Switzerland had provided aid to Africans who have reached Europe, she added, and granted financial support to international humanitarian organisations. But she stressed that Switzerland would hold true to its principle of giving support to people in their home countries to give them reasons to stay.

Democracy

The news conference was told that the Swiss government wants to open an office in Tunis, in cooperation with the Tunisian authorities, to support the transition to a democratic state.

Swiss experts would provide advice on the creation of democratic structures, the strengthening of the economy and how to prevent corruption.

At the moment, Swiss firms employ some 14,000 people in Tunisia. Switzerland’s economics minister, Johann Schneider-Ammann, is planning a visit to Tunisia in the second half of this year to discuss improving trade relations.

Calmy-Rey said she was asked on Monday by Tunisian government representatives to push for the return of Swiss tourists to Tunisia. Before the overthrow of Ben Ali’s regime in January, around 100,000 Swiss travelled to Tunisia annually.
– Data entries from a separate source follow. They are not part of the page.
Calculated properties

FeSb2 [Pnnm], (010) surface plane, d_slab = 16.1 Å by PET-OMat-S (machine-learned potential) -> specific surface energy 0.88 J m⁻²
C4Nb4Ti [I4/m], (001) surface plane, d_slab = 4.4 Å by MACE-MPA-0 (machine-learned potential) -> specific surface energy 2.07 J m⁻²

Computed values

Crystal	Space group	Case	Theory	Remark	Result
MnFe$_2$PdNi$_2$	#123	(110) face, 7.4 Å thin film	BEEF-vdW	-	electron work function 4.6 eV
FeCoRu$_2$Ga$_4$	#107	-	r²SCAN	doubtful	crystal density 9.551 g cm⁻³; ⟨d$_{NN}$⟩ 2.541 Å; lattice constant a 4.178 Å; unit-cell edge length c 23.74 Å; mean separation ⟨d⟩ between cobalt and its 8 closest neighbors 2.544 Å; mean separation ⟨d⟩ between ruthenium and its 8 closest neighbors 2.554 Å
CoCu$_5$Al	#160	(11$\bar{2}$0) face, 5.1 Å thin film	r²SCAN	-	magnetization M 0.3 μB per atom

The foreign minister refused to provide any further details on Switzerland’s support for the transitional governments of North Africa. “We have limited means and we are discussing at the ambassadors’ conference on what the focus of our strategy should be.”

She said elections in these states would show how the new structures in Tunisia and Egypt would deal with Islamic movements. But Calmy-Rey repeated that it has not been Islamists leading the street protests across the Arab world but people calling for “co-determination and democracy”.

Switzerland froze assets linked to Tunisia’s ousted president, Zine el-Abidine Ben Ali, and about 40 people in his entourage on January 19, less than a week after he was toppled from power.

Swiss officials estimate Tunisian government officials placed some $620 million (SFr 555 million) in Swiss bank accounts.

In February, Switzerland froze assets belonging to Hosni Mubarak of Egypt and his associates. Mubarak’s worth remains a mystery, but claims that he and his sons amassed up to $70 billion helped drive protests that brought him down.

In both cases, the money is frozen for three years. If the illicit origin of the assets is proven within that time, Swiss authorities and Egyptian and/or Tunisian authorities will have to then define a pattern for restitution.

If it cannot be demonstrated within the framework of a criminal law procedure or a mutual legal assistance proceeding, the assets will have to be unfrozen.

If Tunisia or Egypt were to be incapable of successfully undertaking criminal proceedings and if the mutual legal assistance procedure with Switzerland were unable to move forward, the Federal Council could decide to apply the new Act on Restitution of Illicit Assets, which came into force in February.

A Swiss-based International League for the Defence of Arab Populations was created in March by Swiss lawyer Ridha Ajmi to coordinate the Tunisian, Egyptian and Libyan asset recovery requests inside Switzerland. Should other countries make similar requests for assets in the future, it will also take on their cases. Consisting of lawyers, journalists and artists, it will offer advice and support populations in transition.